2. If air quality is so important and duct cleaniliness is so uncertain, why not adopt doubling filtering; that is, in addition to the existing main furnace filter, add a filter at each air outlet. I understand replacing so many filters would be a burden, but air outlets can be designed for easy filter replacement. The builders and home design engineers should bear responsibility to provide good and low maintenance homes, rather than prioritizing on fancy or costly featuers for homes.

If the system is sealed air-tight and a really good filtering system is in place then you should NEVER have to clean your ductwork. Most dust people see in their homes (on beds furniture etc....) is broken down insulation that is being blown into the home from the attic (venturi effect) where the duct bucket (box etc...) is not sealed at the sheetrock ceiling. On the return side, ANY leaks in the ductwork will pull hot attic air and dust into the system, clogging up everything.

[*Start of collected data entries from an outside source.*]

Crystal	Space group	System	Theory	Computed electronic band gap [eV]	experiment
ruthenium diselenide	No. 58	-	GW (G₀W₀@PBE)	0.59	RuSe2 (Pa-3): optical gap 1.0 eV (298 K)
Ba2TiSnO6	P4/mmm	-	HSEsol	3.17	-
SnGeO₂	No. 8	-	HSE06@PBE	2.33	-
Pd₃Nb₂S₈	No. 55	at the lattice parameters of Pd₃Nb₂Se₈	PBE0@PBE	2.13	-
Pt₄Pd	No. 12	(001) plane strained biaxially by -0.5%	GGA-PBEsol	0.00	-
CaPbTi2O5S	Amm2	at 2.5 GPa	GGA-PBE	1.74	-
strontium subnitride	No. 166	-	WC	0.00	-
Cd₃ZnTe₄	No. 65	-	GGA-PBEsol	0.00	-
fcc cobalt	-	uniaxially strained by -0.5% along [110]	GGA-PBEsol	0.00	unstrained Co (A1, Fm-3m): band gap 0 eV (metallic, no gap)
SnHfO₄	No. 65	at the lattice parameters of SnGeO₄	GW (G₀W₀@PBE)	4.88	-
calcium chloride	-	2D slab, biaxial in-plane strain ε = -1.2%	GLLB-SC	9.99	-
wurtzite MgTe	P63mc	+1% biaxial strain in the (0001) plane	r²SCAN	3.04	unstrained MgTe (β, wurtzite, P63mc): band gap 3.49 eV (direct)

On the other hand, if a service provider fails to follow proper duct cleaning procedures, duct cleaning can cause indoor air problems. For example, an inadequate vacuum collection system can release more dust, dirt and other contaminants than if you had left the ducts alone. A careless or inadequately trained service provider can damage your ducts or heating and cooling system, possibly increasing your heating and air conditioning costs or forcing you to undertake difficult and costly repairs or replacements.